In a media briefing this morning, Dyer outlined three of the major policy initiatives the province has taken on to reduce emissions, including Carbon Capture and Storage (CCS) efforts and the Specified Gas Emitters Regulation (SGER) – which essentially puts a price on carbon for large emitters. While he acknowledged Alberta for being the first jurisdiction in North America to put a price on emissions, he suggested that the current policies don’t pack enough punch to reach climate goals.
“[The province] doesn’t really have a high enough price on pollution to incent the kind of reductions that we need to see,” Dyer said.
“Alberta has built a car here, but it’s missing the engine of a strong carbon price or a strong signal to reduce greenhouse gas pollution.”
Under existing SGER rules, companies emitting more than 100,000 tonnes of greenhouse gases per year are required to reduce emissions by 12 per cent. If they don’t meet those targets, emitters can also comply by purchasing offset credits and making payments into the Climate Change Emissions Management Fund (CCEMF), to be invested in reduction efforts and developing new efficiency technologies.
“The Pembina Institute certainly supports the idea of using this carbon pricing to achieve further emission reductions, and the Climate Change Emissions Management Corporation (CCEMC) does seem to be investing in a full range of technology types and recognizing the need for near-term reductions,” said Dyer, though he noted that the group managing the fund has its weaknesses.
“The CCEMC board is currently dominated by large emitter industry representatives," he said. "And it doesn’t really have strong representation from clean technology or transportation sectors.”
Pembina’s recommendations include strengthening the CCEMC by encouraging involvement from clean economy sectors, along with increasing the current ceiling carbon price from $15 per tonne to $30 or more.

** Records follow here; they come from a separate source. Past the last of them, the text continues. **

Predictions of a model fitted to DFT for known or invented materials.

AlAgAuBi2 (space group P2_1/m, monoclinic) by ML-r2SCAN+rVV10 -> E_form 0.00 eV per atom
Ti2W2PtC3 (space group P2_1/m, monoclinic) by ML-r2SCAN -> E_form -0.56 eV per atom
BaPt2In (space group P63/mmc) by ML-r2SCAN -> E_form -0.78 eV per atom
Ti9Nb6Cu10 (space group C2/m, monoclinic) by ML-r2SCAN -> E_form -0.04 eV per atom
ML-HSE06 with spin–orbit coupling gives Zn0.5625Cd0.4375Se0.375Te0.625/CdS0.0625Se0.9375 on In0.625Ga0.375Sb(001) (remark: this method failed a lab check) a VBM of Zn0.5625Cd0.4375Se0.375Te0.625 relative to CdS0.0625Se0.9375 of 0.48 eV.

The authors also paid special attention to tar sands development, recommending that officials moderate the approval rate for new oil sands projects.
Jessica Potter, a spokesperson for Alberta Environment and Water, said the government is open to these recommendations and welcomes the opportunity to engage with environmental groups.
“We appreciate the constructive criticism from the Pembina Institute, and we’re looking forward to talking with them further,” said Potter. “This is a positive thing.”
Potter agreed that there’s still more to be done to push forward and meet emissions targets. But the notion of limiting development in the oil sands may not be an easy sell.
“The oil sands are in a position to meet the growing global demand, and it’s increasing. It has to be met somewhere,” Potter said.
“We’re a major energy-producing jurisdiction, but we have responsible and stringent environmental regulations. So we think we’re in a good position to meet that global demand while being responsible.”
As for boosting the price on carbon, Potter says it’s something the government will carefully consider.
“We’ve always said that our price on carbon was a starting point. We support a higher price on carbon, but other jurisdictions need to be on board,” she said.
According to Dyer, the Pembina report was not meant to throw out the province’s current policies but to provide constructive feedback to help make them stronger. However, to meet ambitious goals by the year 2020, environmentalists say the province will have to act fast in making some key adjustments.
“The absolute growth in greenhouse gas emissions from Alberta between the period of 1990 to 2009 exceeds any other jurisdiction in the US or Canada,” said Dyer.
“So it’s obviously critically important that Alberta has strong policies in order to address this trend.”